**Your task:** From the passage on the education of English Learners, list every topic named after the words "a diversity of topics including", keeping the order of the passage.

[Excerpted passage Boundary: Start]

In 2020, Aída Walqui led 12 conversations with renowned linguists and educators from around the world who have made significant contributions to the study of multilingualism.


Representing a wide variety of interests in the field, guest speakers shared their perspectives from American universities as well as research and development institutions from four different countries. These sessions raise important issues that are relevant in today's context for improving secondary education for English Learners.

Theme: Theories and Labels in the Education of English Learners 


What’s in a Name? The Terms We Use to Talk About English Learners, the Theories They Reflect, and Why Labels Matter

Featured Speaker: Guadalupe Valdés, Stanford University

Guadalupe Valdés is Bonnie Katz Tenenbaum Professor of Education at Stanford University. A thoughtful and prolific intellectual, Dr. Valdés has led the field of educational linguistics with her research and insights on a diversity of topics including sociocultural diversity and identity, theories and methods of instruction for English Learners, measurement of progress, and the role of educational policies on the attainment of minoritized youth and their communities. Among her numerous publications, Con Respeto: Bridging the Distances between Culturally Diverse Families and School, An Ethnographic Portrait and Learning and Not Learning English: Latino Students in American Schools are classics in the field.

[Excerpted passage Boundary: End]
[Excerpted data Boundary: Start]

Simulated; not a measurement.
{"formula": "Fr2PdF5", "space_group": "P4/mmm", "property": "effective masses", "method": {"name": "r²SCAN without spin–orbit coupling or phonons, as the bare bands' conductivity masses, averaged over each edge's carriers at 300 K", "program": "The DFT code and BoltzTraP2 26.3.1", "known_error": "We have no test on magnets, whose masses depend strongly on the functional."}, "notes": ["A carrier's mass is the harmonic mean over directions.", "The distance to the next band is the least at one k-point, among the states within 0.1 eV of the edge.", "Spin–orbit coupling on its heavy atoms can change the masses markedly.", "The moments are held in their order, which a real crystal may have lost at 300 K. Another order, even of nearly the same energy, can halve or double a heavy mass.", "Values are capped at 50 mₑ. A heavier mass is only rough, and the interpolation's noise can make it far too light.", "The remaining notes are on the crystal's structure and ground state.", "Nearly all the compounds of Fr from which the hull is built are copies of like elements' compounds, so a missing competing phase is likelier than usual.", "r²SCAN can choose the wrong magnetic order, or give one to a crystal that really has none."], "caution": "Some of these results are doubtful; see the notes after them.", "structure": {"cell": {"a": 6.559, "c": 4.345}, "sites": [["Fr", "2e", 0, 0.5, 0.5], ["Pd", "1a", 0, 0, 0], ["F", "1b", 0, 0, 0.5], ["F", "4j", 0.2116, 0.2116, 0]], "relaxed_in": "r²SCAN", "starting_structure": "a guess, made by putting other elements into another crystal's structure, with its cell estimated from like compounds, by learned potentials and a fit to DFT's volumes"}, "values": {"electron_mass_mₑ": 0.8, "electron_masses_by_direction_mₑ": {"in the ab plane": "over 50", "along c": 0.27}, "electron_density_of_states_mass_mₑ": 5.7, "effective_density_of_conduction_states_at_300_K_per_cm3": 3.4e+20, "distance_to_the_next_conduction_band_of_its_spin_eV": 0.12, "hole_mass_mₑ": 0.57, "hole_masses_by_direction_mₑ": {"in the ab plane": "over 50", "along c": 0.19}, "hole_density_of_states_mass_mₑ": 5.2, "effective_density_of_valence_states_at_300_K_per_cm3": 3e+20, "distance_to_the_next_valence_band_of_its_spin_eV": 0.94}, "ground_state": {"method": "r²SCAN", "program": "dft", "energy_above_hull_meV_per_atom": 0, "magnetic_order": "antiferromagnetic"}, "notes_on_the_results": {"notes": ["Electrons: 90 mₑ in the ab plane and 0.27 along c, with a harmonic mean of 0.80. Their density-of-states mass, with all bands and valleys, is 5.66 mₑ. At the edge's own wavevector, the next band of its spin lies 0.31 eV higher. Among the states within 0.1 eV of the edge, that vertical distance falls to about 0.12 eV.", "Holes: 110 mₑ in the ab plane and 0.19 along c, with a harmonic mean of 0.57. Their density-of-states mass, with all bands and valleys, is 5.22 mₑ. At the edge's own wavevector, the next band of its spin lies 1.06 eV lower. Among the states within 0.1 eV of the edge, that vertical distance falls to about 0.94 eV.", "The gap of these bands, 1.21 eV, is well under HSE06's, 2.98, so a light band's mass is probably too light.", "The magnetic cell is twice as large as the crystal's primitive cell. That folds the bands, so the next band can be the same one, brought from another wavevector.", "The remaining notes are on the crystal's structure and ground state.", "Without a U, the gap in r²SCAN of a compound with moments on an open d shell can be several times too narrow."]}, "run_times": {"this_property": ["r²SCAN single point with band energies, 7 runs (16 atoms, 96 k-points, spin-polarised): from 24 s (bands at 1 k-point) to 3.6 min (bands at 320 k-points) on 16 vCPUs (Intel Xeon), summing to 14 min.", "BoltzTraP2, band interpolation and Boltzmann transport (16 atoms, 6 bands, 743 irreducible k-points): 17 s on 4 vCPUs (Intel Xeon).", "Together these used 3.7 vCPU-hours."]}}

[Excerpted data Boundary: End]
[Excerpted data Boundary: Start]

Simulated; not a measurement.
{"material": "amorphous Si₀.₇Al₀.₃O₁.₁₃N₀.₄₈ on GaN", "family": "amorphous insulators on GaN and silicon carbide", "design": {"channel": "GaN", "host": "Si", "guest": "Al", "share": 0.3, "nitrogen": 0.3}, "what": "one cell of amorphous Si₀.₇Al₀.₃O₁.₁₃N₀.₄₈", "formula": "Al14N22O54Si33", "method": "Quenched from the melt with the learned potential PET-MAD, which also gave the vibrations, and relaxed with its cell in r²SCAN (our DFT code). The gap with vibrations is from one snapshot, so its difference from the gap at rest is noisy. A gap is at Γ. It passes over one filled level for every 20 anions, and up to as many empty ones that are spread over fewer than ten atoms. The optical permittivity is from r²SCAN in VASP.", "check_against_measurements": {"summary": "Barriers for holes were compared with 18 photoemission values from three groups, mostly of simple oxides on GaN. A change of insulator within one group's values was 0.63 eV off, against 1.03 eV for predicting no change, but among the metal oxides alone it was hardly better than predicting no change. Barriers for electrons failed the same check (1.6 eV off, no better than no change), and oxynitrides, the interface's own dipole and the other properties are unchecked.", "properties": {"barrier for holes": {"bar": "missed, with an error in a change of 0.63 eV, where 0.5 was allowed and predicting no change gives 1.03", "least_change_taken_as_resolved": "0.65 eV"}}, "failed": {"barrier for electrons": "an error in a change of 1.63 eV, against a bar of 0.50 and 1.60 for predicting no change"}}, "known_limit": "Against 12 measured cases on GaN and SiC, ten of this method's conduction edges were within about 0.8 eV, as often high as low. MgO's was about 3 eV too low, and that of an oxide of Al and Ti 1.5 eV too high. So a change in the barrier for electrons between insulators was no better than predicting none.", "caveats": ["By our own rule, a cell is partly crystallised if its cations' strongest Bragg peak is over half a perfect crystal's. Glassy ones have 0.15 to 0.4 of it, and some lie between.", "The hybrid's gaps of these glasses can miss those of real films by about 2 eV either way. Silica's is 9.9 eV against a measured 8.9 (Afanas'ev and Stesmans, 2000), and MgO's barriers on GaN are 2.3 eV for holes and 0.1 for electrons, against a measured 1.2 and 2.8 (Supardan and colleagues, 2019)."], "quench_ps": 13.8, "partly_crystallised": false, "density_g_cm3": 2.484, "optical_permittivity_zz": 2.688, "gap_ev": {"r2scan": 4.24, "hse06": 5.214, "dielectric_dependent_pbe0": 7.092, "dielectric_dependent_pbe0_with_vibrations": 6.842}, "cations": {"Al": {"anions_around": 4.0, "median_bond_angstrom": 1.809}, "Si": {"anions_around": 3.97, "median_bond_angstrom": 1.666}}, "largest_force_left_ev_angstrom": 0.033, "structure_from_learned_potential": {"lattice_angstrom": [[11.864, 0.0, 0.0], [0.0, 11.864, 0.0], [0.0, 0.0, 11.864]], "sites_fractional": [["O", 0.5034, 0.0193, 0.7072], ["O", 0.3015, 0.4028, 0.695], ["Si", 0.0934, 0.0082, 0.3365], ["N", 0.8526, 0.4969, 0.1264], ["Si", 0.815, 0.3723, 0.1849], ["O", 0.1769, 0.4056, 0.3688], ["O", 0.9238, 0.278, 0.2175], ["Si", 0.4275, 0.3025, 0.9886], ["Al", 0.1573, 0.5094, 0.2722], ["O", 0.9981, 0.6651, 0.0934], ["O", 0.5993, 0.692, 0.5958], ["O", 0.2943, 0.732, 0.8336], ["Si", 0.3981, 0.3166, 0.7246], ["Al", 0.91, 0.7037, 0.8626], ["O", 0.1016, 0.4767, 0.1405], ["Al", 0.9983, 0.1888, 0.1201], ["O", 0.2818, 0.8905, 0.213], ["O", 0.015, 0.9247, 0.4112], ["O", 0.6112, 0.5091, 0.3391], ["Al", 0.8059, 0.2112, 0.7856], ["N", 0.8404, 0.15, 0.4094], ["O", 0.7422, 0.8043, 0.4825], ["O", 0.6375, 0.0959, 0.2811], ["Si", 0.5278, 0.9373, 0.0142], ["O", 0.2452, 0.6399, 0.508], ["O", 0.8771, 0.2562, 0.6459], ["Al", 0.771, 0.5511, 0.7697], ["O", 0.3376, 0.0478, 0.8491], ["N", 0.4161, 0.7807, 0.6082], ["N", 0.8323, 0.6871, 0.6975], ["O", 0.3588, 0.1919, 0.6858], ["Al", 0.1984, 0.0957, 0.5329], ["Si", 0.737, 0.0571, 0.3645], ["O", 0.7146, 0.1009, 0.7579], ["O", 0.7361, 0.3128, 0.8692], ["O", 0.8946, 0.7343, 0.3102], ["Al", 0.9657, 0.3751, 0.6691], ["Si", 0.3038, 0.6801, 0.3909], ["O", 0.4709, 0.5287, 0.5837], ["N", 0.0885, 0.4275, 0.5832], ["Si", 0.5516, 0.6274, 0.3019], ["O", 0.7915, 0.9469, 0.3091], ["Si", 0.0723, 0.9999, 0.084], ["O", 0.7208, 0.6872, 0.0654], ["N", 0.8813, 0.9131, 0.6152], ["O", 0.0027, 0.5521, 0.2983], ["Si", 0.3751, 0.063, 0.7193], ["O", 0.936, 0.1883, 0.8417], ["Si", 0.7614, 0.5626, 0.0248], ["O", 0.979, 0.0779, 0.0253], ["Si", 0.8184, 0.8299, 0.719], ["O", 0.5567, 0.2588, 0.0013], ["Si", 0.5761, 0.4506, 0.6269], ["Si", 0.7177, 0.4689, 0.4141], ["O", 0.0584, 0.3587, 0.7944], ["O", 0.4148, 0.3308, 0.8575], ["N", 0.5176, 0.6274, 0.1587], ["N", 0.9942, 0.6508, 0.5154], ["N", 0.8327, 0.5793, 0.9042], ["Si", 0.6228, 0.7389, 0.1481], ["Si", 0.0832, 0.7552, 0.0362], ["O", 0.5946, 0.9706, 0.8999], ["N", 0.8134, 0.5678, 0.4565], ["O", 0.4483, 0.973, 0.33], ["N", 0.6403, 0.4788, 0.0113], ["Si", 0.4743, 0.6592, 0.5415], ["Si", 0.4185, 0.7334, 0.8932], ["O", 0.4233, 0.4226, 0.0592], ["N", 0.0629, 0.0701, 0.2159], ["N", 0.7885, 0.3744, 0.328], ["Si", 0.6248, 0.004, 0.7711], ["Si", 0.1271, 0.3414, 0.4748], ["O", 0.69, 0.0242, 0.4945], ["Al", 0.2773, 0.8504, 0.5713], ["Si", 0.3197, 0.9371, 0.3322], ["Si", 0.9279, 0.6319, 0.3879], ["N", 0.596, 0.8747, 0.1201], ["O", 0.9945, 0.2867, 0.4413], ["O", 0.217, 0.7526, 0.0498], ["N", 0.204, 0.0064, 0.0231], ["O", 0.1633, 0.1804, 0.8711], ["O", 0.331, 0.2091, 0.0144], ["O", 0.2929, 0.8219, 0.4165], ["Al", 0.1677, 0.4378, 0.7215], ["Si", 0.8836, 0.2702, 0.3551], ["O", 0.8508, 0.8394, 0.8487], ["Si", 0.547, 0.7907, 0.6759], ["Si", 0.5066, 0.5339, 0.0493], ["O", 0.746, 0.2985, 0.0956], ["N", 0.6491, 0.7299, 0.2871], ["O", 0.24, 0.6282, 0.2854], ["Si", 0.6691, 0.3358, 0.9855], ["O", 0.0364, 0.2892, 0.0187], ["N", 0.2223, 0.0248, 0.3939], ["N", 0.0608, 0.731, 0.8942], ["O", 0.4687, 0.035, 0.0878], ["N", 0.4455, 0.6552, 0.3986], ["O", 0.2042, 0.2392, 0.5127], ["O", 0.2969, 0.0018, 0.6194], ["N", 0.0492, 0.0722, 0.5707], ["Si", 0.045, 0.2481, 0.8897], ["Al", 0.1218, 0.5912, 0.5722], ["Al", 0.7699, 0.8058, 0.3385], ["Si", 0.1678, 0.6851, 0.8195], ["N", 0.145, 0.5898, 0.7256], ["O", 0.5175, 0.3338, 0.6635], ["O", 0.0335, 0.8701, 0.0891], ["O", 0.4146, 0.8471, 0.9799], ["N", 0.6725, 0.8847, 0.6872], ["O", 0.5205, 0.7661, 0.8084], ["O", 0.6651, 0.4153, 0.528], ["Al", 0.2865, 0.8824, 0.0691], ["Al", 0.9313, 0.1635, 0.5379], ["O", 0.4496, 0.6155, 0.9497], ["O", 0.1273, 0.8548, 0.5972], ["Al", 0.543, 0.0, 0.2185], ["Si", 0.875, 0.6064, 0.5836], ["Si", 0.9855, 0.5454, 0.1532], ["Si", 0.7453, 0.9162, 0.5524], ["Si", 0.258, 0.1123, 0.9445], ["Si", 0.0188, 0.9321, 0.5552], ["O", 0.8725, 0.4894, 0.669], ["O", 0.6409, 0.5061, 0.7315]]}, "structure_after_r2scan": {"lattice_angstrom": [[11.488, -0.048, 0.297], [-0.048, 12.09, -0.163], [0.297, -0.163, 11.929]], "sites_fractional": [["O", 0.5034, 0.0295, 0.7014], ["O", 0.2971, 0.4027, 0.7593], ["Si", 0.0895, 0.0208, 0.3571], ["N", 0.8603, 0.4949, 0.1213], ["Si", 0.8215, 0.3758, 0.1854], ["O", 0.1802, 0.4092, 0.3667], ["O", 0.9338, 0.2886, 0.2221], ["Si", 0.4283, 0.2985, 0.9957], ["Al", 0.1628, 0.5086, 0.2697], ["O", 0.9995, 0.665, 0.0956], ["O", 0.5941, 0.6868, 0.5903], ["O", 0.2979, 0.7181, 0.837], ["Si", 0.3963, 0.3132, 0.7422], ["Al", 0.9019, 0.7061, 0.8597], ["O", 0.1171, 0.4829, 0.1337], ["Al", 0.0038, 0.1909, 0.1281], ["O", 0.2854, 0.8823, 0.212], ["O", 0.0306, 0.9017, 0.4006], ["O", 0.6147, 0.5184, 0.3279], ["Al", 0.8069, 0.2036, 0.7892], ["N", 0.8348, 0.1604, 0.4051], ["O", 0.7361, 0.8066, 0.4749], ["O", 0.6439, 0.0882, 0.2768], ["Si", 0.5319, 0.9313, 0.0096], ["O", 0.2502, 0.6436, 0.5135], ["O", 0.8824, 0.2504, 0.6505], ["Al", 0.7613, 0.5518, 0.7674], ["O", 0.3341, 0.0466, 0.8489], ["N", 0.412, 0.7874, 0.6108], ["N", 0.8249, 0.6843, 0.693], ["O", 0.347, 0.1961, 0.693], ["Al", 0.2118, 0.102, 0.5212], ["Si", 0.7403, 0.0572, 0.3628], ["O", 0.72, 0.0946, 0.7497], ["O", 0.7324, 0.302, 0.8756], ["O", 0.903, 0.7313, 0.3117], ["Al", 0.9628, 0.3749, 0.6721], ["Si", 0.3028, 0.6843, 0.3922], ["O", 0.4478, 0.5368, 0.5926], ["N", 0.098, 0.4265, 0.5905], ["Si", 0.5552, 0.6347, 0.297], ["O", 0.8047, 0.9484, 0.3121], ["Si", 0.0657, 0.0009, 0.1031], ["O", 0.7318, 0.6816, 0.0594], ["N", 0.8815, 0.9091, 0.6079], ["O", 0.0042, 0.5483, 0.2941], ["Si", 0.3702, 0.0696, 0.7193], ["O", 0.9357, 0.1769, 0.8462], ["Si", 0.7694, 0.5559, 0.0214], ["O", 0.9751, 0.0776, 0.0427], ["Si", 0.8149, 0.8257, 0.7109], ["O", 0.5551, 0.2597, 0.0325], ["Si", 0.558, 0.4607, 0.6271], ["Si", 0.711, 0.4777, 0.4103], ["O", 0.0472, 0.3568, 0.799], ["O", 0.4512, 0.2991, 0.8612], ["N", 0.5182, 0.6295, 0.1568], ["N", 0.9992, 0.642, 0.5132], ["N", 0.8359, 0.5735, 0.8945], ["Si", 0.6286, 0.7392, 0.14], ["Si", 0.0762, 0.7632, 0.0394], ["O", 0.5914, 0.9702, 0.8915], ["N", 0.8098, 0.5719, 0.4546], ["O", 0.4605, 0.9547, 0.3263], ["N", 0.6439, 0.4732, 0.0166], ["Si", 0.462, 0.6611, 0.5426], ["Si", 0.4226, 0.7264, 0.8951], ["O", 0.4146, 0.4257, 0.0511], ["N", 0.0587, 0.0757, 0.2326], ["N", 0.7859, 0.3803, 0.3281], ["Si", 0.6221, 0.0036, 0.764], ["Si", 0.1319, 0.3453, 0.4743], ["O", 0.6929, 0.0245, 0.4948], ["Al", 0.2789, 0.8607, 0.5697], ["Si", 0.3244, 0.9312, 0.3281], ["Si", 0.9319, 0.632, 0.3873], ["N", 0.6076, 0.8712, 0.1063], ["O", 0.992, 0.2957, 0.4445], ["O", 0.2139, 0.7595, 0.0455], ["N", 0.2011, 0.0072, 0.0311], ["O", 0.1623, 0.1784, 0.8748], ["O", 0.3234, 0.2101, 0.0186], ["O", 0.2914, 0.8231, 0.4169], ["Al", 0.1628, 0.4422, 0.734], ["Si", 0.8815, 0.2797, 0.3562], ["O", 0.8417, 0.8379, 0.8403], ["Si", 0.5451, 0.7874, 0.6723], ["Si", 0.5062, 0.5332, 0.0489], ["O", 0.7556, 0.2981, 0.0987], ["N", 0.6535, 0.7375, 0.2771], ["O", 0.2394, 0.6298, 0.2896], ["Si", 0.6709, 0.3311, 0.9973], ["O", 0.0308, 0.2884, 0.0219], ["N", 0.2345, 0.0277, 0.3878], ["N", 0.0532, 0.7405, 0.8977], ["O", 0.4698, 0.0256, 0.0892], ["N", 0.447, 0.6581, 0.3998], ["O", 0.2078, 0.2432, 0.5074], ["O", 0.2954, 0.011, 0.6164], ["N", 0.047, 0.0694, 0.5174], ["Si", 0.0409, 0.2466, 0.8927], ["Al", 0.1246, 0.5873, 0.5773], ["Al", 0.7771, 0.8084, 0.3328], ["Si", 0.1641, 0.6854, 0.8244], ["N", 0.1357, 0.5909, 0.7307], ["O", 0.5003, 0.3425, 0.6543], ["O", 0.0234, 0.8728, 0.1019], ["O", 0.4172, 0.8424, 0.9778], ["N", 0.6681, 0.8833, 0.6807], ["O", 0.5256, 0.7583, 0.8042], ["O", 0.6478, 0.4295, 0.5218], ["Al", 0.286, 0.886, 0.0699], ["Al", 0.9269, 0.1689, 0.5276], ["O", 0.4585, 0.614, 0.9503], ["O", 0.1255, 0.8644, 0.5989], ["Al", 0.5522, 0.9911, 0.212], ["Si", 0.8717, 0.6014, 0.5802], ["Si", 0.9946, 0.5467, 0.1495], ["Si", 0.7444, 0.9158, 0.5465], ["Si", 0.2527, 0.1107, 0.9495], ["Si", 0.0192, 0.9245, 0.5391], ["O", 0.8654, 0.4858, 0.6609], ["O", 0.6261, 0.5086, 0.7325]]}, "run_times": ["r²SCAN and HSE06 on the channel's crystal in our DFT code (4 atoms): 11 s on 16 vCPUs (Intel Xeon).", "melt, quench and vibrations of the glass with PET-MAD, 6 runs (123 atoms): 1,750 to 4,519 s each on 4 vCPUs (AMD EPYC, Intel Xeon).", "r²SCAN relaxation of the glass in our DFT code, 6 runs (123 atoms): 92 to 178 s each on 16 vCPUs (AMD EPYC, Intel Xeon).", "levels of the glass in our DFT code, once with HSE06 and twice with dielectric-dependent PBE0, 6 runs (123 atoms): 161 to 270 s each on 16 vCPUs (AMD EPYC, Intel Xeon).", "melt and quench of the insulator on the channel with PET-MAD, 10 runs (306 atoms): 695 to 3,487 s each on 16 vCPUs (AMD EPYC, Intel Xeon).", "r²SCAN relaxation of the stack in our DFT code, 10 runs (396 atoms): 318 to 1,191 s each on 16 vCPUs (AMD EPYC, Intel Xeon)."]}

[Excerpted data Boundary: End]

**Response below:**
- sociocultural diversity and identity
- theories and methods of instruction for English Learners
- measurement of progress
- the role of educational policies on the attainment of minoritized youth and their communities